Performance

The benches directory contains three benchmarks of different natures, each comparing four different methods of accessing a traited struct of an arbitrary type. The four methods are as follows:

NameDescription
boxdynThe easiest way to access a struct, using a heap allocation and dynamic dispatch.
refdynAccesses the struct by reference, but still using dynamic dispatch. No heap allocation.
customderiveUses a similar macro approach from the external enum_derive crate, which implements a method that returns an inner type as a dynamic trait object.
enumdispatchImplemented using this crate.

The benchmarks

The following benchmark results were measured on a Ryzen 7 2700x CPU.

compiler_optimized

The first set of benchmarks creates trait objects and measures the speed of accessing a method on them.

test benches::boxdyn_compiler_optimized       ... bench:   2,135,418 ns/iter (+/- 12,575)
test benches::customderive_compiler_optimized ... bench:   2,611,860 ns/iter (+/- 18,644)
test benches::enumdispatch_compiler_optimized ... bench:           0 ns/iter (+/- 0)
test benches::refdyn_compiler_optimized       ... bench:   2,132,591 ns/iter (+/- 22,114)

It’s easy to see that enum_dispatch is the clear winner here!

Ok, fine. This wasn’t a fair test. The compiler is able to “look through” the trait method call in the enum_dispatch case, notices that the result is unused, and removes it as an optimization. However, this still highlights an important property of enum_dispatched types: the compiler is able to infer much better optimizations when possible.

blackbox

The next set of benchmarks uses the test::black_box method to hide the fact that the result of the method is unused.

test benches::boxdyn_blackbox       ... bench:   2,131,736 ns/iter (+/- 24,937)
test benches::customderive_blackbox ... bench:   2,611,721 ns/iter (+/- 23,502)
test benches::enumdispatch_blackbox ... bench:     471,740 ns/iter (+/- 1,439)
test benches::refdyn_blackbox       ... bench:   2,131,978 ns/iter (+/- 21,547)

The competitors faced virtually no impact, whereas enum_dispatch takes the full force of the black_box call. This test shows the power that avoiding dynamic dispatch gives to the compiler in the context of the previous test, but also demonstrates how much faster enum_dispatch is in real code: almost 5 times faster than the closest alternative.

homogenous_vec

The final set of benchmarks puts 1024 traited structs of arbitrary types at random into a Vec and measures the time it takes to successively iterate over the entire Vec, calling black_boxed methods on each element.

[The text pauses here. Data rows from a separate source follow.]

| Formula | System | Theory | Remark | Result |
|---|---|---|---|---|
| wurtzite-type CoO(0001) surface with a bridging OH coverage of 5.7 nm⁻² (model of the native oxide of Co) | reaction O-H* + HfCl4 → O-HfCl3* + HCl at a full inhibitor layer of butanethiol (bound by BuSH + OH* → C4H9S* + H2O; 5.7 per nm²), less one molecule per cell,, lateral cell area: 1.40 nm² | r²SCAN+rVV10 | not checked against measurements | ΔE, separated reactants → separated products -0.10 eV |
| MoH(CO)(ads) → Mo(CO)(ads) + H(ads) on the Mo(110) surface | - | rev-vdW-DF2 | this method puts whole depositions too far uphill | reaction energy relative to isolated adsorbed species, without coadsorbate interactions 0.16 eV |
| surface reaction Ru(C2H5)(CO)2_ads → Ru(CO)2_ads + C2H5_ads over Ru(10-15) | - | r²SCAN+rVV10//rev-vdW-DF2 | this method puts whole depositions too far uphill | reaction energy relative to isolated adsorbed species, without coadsorbate interactions -0.08 eV |
| hydroxylated m-ZrO2(-111) surface (4.5 bridging OH/nm²) | reaction O-H* + Zr(NMe2)4 → O-Zr(NMe2)3* + HNMe2 (Zr(NMe2)4 = tetrakis(dimethylamido)zirconium) at a full inhibitor layer of (dimethylamino)trimethylsilane (bound by SiMe3(NMe2) + H* → SiC3H9* + C2H7N; 3.0 per nm²), less one molecule per cell,, lateral cell area: 1.33 nm² | rev-vdW-DF2//r²SCAN+rVV10 | not checked against measurements | reaction energy from the separated reactants to the adsorbed products -1.43 eV; ΔE, separated reactants → separated products -0.81 eV |
| amorphous Si3N4 with 4.3 NH2 and 4.3 NH per 100 Å² of surface | reaction N-H* + MoCl5 → N-MoCl4* + HCl at a full inhibitor layer of pivalic acid (bound by tBuCOOH + NH2* → C5H9O2* + NH3; 3.4 per nm²), less one molecule per cell,, lateral cell area: 1.16 nm² | HSE06-D3(BJ)//r²SCAN+rVV10 | not checked against measurements; its edge-sharing tetrahedra may be unusually reactive; one patch of a glass that a learned potential made; the slab has a lower form | ΔE, separated reactants → separated products -0.17 eV |
| OH-terminated amorphous HfO2 (6.7 OH nm⁻²) | reaction Hf(NMe2)4 → HfC8H24N4(H)* (in which the surface's O-H bond parts, with what it took from the surface in brackets; Hf(NMe2)4 = tetrakis(dimethylamido)hafnium) at a full inhibitor layer of 3-hexyne (bound by hexyne + H* → C6H11*; 2.5 per nm²), less one molecule per cell,, lateral cell area: 1.19 nm² | rev-vdW-DF2//r²SCAN+rVV10 | not checked against measurements; one patch of a glass that a learned potential made | reaction energy from the separated reactants to the adsorbed products -1.27 eV |
| the reaction CH2NH* → CH2* + NH* on Mo/Si-terminated tetragonal MoSi2(110) | - | rev-vdW-DF2 | not checked against measurements | reaction energy relative to isolated adsorbed species, without coadsorbate interactions -0.56 eV |
| adsorbate-free Si(001)-(2×1) | reaction Si3H8(g) → Si2H5* + SiH3* (dissociative adsorption; the two halves go to facing atoms of two dimer rows) at whichever two nearby dimer atoms give the lowest path (bare Si and bare Si), 2.36 nm² slab cell | rev-vdW-DF2//r²SCAN+rVV10 | not checked against measurements; a state with two lone dangling bonds may have a lower, spin-polarized form | energy of reaction, from isolated reactants to product -2.04 eV |
| Si0.5Ge0.5(100), with OH on each dimer's Si and H on its Ge, on alternate sides of the row | reaction BuSH → SBu* + H* (by S-H scission, opening one of the surface's Si-Ge bonds; BuSH = butanethiol), 1.22 nm² cell | optB88-vdW//r²SCAN+rVV10 | not checked against measurements; one random arrangement of the alloy | reaction energy from the separated reactants to the adsorbed products -0.87 eV |
| Co(0001) precovered with one monolayer of H in threefold fcc hollows | reaction H2 → H* + H*, lateral cell area: 0.84 nm² | RPBE//r²SCAN+rVV10 | not checked against measurements | reaction energy from the separated reactants to the adsorbed products 1.54 eV |
| MoO2(NH3)Cl2* dissociation to MoO2(NH3)Cl* and Cl* on the Mo/N termination of β-Mo2N(001) | - | RPBE//rev-vdW-DF2 | this method puts whole depositions too far uphill | reaction energy relative to isolated adsorbed species, without coadsorbate interactions 0.29 eV |
| TiI4* → TiI3* + I* on N/Ti-terminated TiN(100) | - | rev-vdW-DF2 | this method puts whole depositions too far uphill; an adsorbed state has a lower form, perhaps behind a barrier | reaction energy relative to isolated adsorbed species, without coadsorbate interactions -1.39 eV |
| OH-terminated amorphous SiO2 (4.1 OH nm⁻²) | reaction [C4H9O3P]H* + HfI4 → [C4H9O3P]HfI3* + HI at a full inhibitor layer of butylphosphonic acid (bound by BuPO3H2 + OH* → PC4H10O3* + H2O; 3.4 per nm²), less one molecule per cell,, lateral cell area: 1.45 nm² | ωB97M-V//r²SCAN+rVV10 | not checked against measurements; a chelated product may be lower; one patch of a glass that a learned potential made; the slab has a lower form | ΔE, separated reactants → separated products -1.46 eV |
| Cu2O(100) with 5.6 bridging OH/nm² (model of native copper oxide) | reaction Ru(EtCp)2 → C14H17Ru* + H* (by C-H scission; Ru(EtCp)2 = bis(ethylcyclopentadienyl)ruthenium) at a full inhibitor layer of acetic acid (bound by AcOH + OH* → C2H3O2* + H2O; 5.6 per nm²), lateral cell area: 1.43 nm² | rev-vdW-DF2//r²SCAN+rVV10 | not checked against measurements; other bonds change too | reaction energy from the separated reactants to the adsorbed products 1.78 eV |
| ZnF* → Zn* + F* on Rh(111) | - | RPBE//rev-vdW-DF2 | this method puts whole depositions too far uphill | reaction energy relative to isolated adsorbed species, without coadsorbate interactions 0.92 eV |
| clean (111) surface of copper | reaction MoO2Cl2 → MoO2Cl* + Cl* at a full inhibitor layer of acetic acid (bound by AcOH → C2H3O2* + ½ H2; 6.7 per nm²), less one molecule per cell,, lateral cell area: 1.48 nm² | rev-vdW-DF2//r²SCAN+rVV10 | not checked against measurements; the inhibitors move aside, over an unknown barrier | reaction energy from the separated reactants to the adsorbed products -0.78 eV |
| OH-terminated amorphous TiO2 (4.1 OH nm⁻²) | reaction O-H* + MoO2Cl2 → O-MoO2Cl* + HCl at a full inhibitor layer of 3-hexyne (bound by hexyne + H* → C6H11*; 2.7 per nm²), less one molecule per cell,, lateral cell area: 1.46 nm² | HSE06-D3(BJ)//r²SCAN+rVV10 | not checked against measurements; one patch of a glass that a learned potential made | reaction energy from the separated reactants to the adsorbed products -1.10 eV |
| reaction Ti(CH3)* + H* → Ti* + CH4* on Al-terminated γ-TiAl(110) | - | optB88-vdW//rev-vdW-DF2 | this method puts whole depositions too far uphill | reaction energy relative to isolated adsorbed species, without coadsorbate interactions 0.54 eV |
| splitting of adsorbed CH2NH2 into adsorbed CH2NH and one hydrogen adatom on the silicon-terminated (210) face of HfSi (axis lengths b < c < a) | - | optB88-vdW//rev-vdW-DF2 | not checked against measurements | reaction energy relative to isolated adsorbed species, without coadsorbate interactions -0.21 eV |
| *SiCl3N(CH3)2 → *N(CH3)2 + *SiCl3 on the Si-terminated (112) facet of tetragonal-phase WSi2 | - | optB88-vdW//rev-vdW-DF2 | not checked against measurements | reaction energy relative to isolated adsorbed species, without coadsorbate interactions -0.95 eV |
| the reaction TiCl* → Ti* + Cl* on Si-terminated C54-TiSi2(111) precovered with 8.8 Si per nm² | 1.36 nm² cell | optB88-vdW//rev-vdW-DF2 | this method puts whole depositions too far uphill | reaction energy relative to isolated adsorbed species, without coadsorbate interactions 0.90 eV |
| reaction W((CH3)3CN)* + O* → W(CH3C(CH2)(CH3)N)* + OH* on W(110) | - | r²SCAN+rVV10//rev-vdW-DF2 | this method puts whole depositions too far uphill; a bond is so stretched that an adsorbate may be little more than its pieces; a ligand is bound by another atom than usual | reaction energy relative to isolated adsorbed species, without coadsorbate interactions 1.11 eV |
| Al(C2H5)Cl(ads) → Al(C2H5)(ads) + Cl(ads) on Al-terminated Al3Ti(110) | - | RPBE//rev-vdW-DF2 | this method puts whole depositions too far uphill | reaction energy relative to isolated adsorbed species, without coadsorbate interactions 0.17 eV |
| reaction Pt(CH3)2(Cp)* → Pt(CH3)(Cp)* + CH3* on Si-terminated PtSi(011) (axes b < a < c) | - | r²SCAN+rVV10//rev-vdW-DF2 | this method puts whole depositions too far uphill; the surface itself rearranges | reaction energy relative to isolated adsorbed species, without coadsorbate interactions -1.32 eV |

Calculated properties

We ran r²SCAN on non-crystalline IZO (Zn:In = 72:28) (remark: a learned potential made the glass) and found that its static dielectric constant is 14.0.
We ran r²SCAN+rVV10 on non-crystalline tin aluminum indium oxide (Al/(Sn+Al+In) = 0.23, In/(Sn+Al+In) = 0.19) (remark: a learned potential made the glass) and found that its density is 6.087 g/cm³, its Young's modulus is 138 GPa, its mean coordination of the cations is 5.61, its mean bond length is 2.039 Å and its formation energy is -2.06 eV/atom.
We ran r²SCAN on non-crystalline tantalum titanium niobium zirconium oxide (Ti/(Ta+Ti+Nb+Zr) = 0.19, Nb/(Ta+Ti+Nb+Zr) = 0.17, Zr/(Ta+Ti+Nb+Zr) = 0.11) (remark: a learned potential made the glass) and found that its static dielectric constant is 21.5.
We ran r²SCAN+rVV10 on non-crystalline HfZrSiON (21.6 at.% Hf, 8.7 at.% Zr, 4.5 at.% Si, 56 at.% O and 9.1 at.% N) (remark: a learned potential made the glass) and found that its density is 7.752 g/cm³, its Young's modulus is 146 GPa, its mean coordination of the cations is 5.97, its mean bond length is 2.085 Å and its formation energy is -3.29 eV/atom.
We ran r²SCAN on non-crystalline aluminum germanium silicon oxide (Ge/(Al+Ge+Si) = 0.2, Si/(Al+Ge+Si) = 0.18) (remark: a learned potential made the glass) and found that its static dielectric constant is 8.04.
We ran r²SCAN on non-crystalline lanthanum titanium silicon hafnium oxide (Ti/(La+Ti+Si+Hf) = 0.31, Si/(La+Ti+Si+Hf) = 0.19, Hf/(La+Ti+Si+Hf) = 0.17) (remark: a learned potential made the glass) and found that its static dielectric constant is 20.8.
We ran r²SCAN+rVV10 on non-crystalline Te-Ge-S (35 at.% Ge and 25 at.% S, balance Te) (remark: a learned potential made the glass) and found that its density is 4.595 g/cm³, its Young's modulus is 24.1 GPa, its mean coordination is 2.70, its mean bond length is 2.497 Å and its formation energy is -0.0694 eV/atom.
When amorphous Al62B20Si18 oxide is calculated with r²SCAN+rVV10 (remark: a learned potential made the glass), the density is 2.746 g/cm³, the Young's modulus is 111 GPa, the mean coordination of the cations is 4.18, the mean bond length is 1.713 Å and the formation energy is -3.01 eV/atom.
When non-crystalline Se-As-Sb-Si (27 at.% As, 18 at.% Sb and 11 at.% Si, balance Se) is calculated with a learned potential, the density is 4.383 g/cm³, the number density is 33.00 atoms/nm³ and the mean coordination is 2.728.
We ran r²SCAN with HSE06's shift on non-crystalline indium zinc hafnium tin oxide (Zn/(In+Zn+Hf+Sn) = 0.26, Hf/(In+Zn+Hf+Sn) = 0.2, Sn/(In+Zn+Hf+Sn) = 0.11) (remark: a learned potential made the glass) and found that its refractive index at 633 nm is 2.074.
When non-crystalline tantalum hafnium oxide (Hf/(Ta+Hf) = 0.3) is calculated with r²SCAN+rVV10 (remark: a learned potential made the glass), the density is 7.830 g/cm³, the Young's modulus is 94.6 GPa, the mean coordination of the cations is 5.85, the mean bond length is 2.005 Å and the formation energy is -3.20 eV/atom.
When amorphous Ta94Al6 oxide is calculated with r²SCAN+rVV10 (remark: a learned potential made the glass), the density is 7.320 g/cm³, the Young's modulus is 93.5 GPa, the mean coordination of the cations is 5.53, the mean bond length is 1.949 Å and the formation energy is -3.03 eV/atom.
When a-Fe-Co-B (23 at.% Co and 21 at.% B, balance Fe) is calculated with r²SCAN (remark: a learned potential made the glass), the density is 7.577 g/cm³, the mean coordination is 12.2, the mean bond length is 2.455 Å and the formation energy is 0.00687 eV/atom.
When non-crystalline tantalum silicon hafnium oxide (Si/(Ta+Si+Hf) = 0.28, Hf/(Ta+Si+Hf) = 0.08) is calculated with r²SCAN with HSE06's shift (remark: a learned potential made the glass), the theoretical Tauc gap is 4.88 eV and the refractive index at 633 nm is 1.892.
We ran r²SCAN on amorphous Si57Mg29Al14 oxide (remark: a learned potential made the glass) and found that its formation energy is -2.949 eV/atom.
When amorphous Zr50Si40Sc10 oxide is calculated with r²SCAN+rVV10 (remark: a learned potential made the glass), the density is 4.102 g/cm³, the Young's modulus is 104 GPa, the mean coordination of the cations is 5.30, the mean bond length is 1.975 Å and the formation energy is -3.35 eV/atom.
When non-crystalline C:H (35 at.% H, 1.646 g/cm3) is calculated with r²SCAN+rVV10 (remark: a learned potential made the glass), the Young's modulus is 83.4 GPa, the mean coordination is 3.20, the mean bond length is 1.435 Å, the formation energy is 0.170 eV/atom and the pressure is 1.5 GPa.
When amorphous In65Ga18Zn17 oxide is calculated with r²SCAN with HSE06's shift (remark: a learned potential made the glass), the refractive index at 633 nm is 2.101.
When amorphous Hf59Ti41 oxide is calculated with r²SCAN with HSE06's shift (remark: a learned potential made the glass), the theoretical Tauc gap is 4.18 eV and the refractive index at 633 nm is 2.213.
We ran r²SCAN on non-crystalline Sb-S-Se-Ge (31 at.% S, 28 at.% Se and 9 at.% Ge, balance Sb) (remark: a learned potential made the glass) and found that its static dielectric constant is 17.2.
When a-Co-Ta-Zr (16 at.% Ta and 12 at.% Zr, balance Co) is calculated with r²SCAN (remark: a learned potential made the glass), the density is 10.34 g/cm³, the mean coordination is 12.4, the mean bond length is 2.658 Å and the formation energy is -0.000764 eV/atom.
When amorphous Si52Ca36B12 oxynitride with 42% N is calculated with r²SCAN with HSE06's shift (remark: a learned potential made the glass), the theoretical Tauc gap is 5.10 eV and the refractive index at 633 nm is 1.788.
When amorphous Ge32Pb31Te37 oxide is calculated with r²SCAN with HSE06's shift (remark: a learned potential made the glass), the theoretical Tauc gap is 3.83 eV and the refractive index at 633 nm is 2.086.
We ran r²SCAN with HSE06's shift on amorphous Ta80Ti13Si7 oxide (remark: a learned potential made the glass) and found that its theoretical Tauc gap is 4.55 eV and its refractive index at 633 nm is 2.072.
When amorphous Sn80Ga20 oxide is calculated with r²SCAN with HSE06's shift (remark: a learned potential made the glass), the refractive index at 633 nm is 2.057.
When non-crystalline Te-Ge-Se (33 at.% Ge and 32 at.% Se, balance Te) is calculated with r²SCAN with HSE06's shift (remark: a learned potential made the glass), the refractive index at 1550 nm is 3.550.
We ran r²SCAN+rVV10 on non-crystalline lanthanum titanium niobium oxide (Ti/(La+Ti+Nb) = 0.31, Nb/(La+Ti+Nb) = 0.21) (remark: a learned potential made the glass) and found that its density is 5.411 g/cm³, its Young's modulus is 89.6 GPa, its mean coordination of the cations is 6.47, its mean bond length is 2.257 Å and its formation energy is -3.48 eV/atom.
When amorphous Hf67Sr33 oxide is calculated with r²SCAN (remark: a learned potential made the glass), the static dielectric constant is 16.0.
When non-crystalline indium gallium silicon oxide (Ga/(In+Ga+Si) = 0.25, Si/(In+Ga+Si) = 0.08) is calculated with r²SCAN+rVV10 (remark: a learned potential made the glass), the density is 6.130 g/cm³, the Young's modulus is 107 GPa, the mean coordination of the cations is 5.24, the mean bond length is 2.064 Å and the formation energy is -1.94 eV/atom.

test benches::boxdyn_homogeneous_vec       ... bench:   5,900,191 ns/iter (+/- 95,169)
test benches::customderive_homogeneous_vec ... bench:   4,831,808 ns/iter (+/- 140,437)
test benches::enumdispatch_homogeneous_vec ... bench:     479,630 ns/iter (+/- 3,531)
test benches::refdyn_homogeneous_vec       ... bench:   5,658,461 ns/iter (+/- 137,128)

This might be one of the most likely use cases for traited structs of arbitrary types, and it’s where enum_dispatch really shines. Since a Vec of enum_dispatch objects is actually a Vec of enums rather than addresses, accessing an element takes half the indirection of the other techniques. Add that to the lack of vtable accesses, and we have a result that is 10 times faster than the closest alternative, and almost 12 times faster than the best technique from the standard library.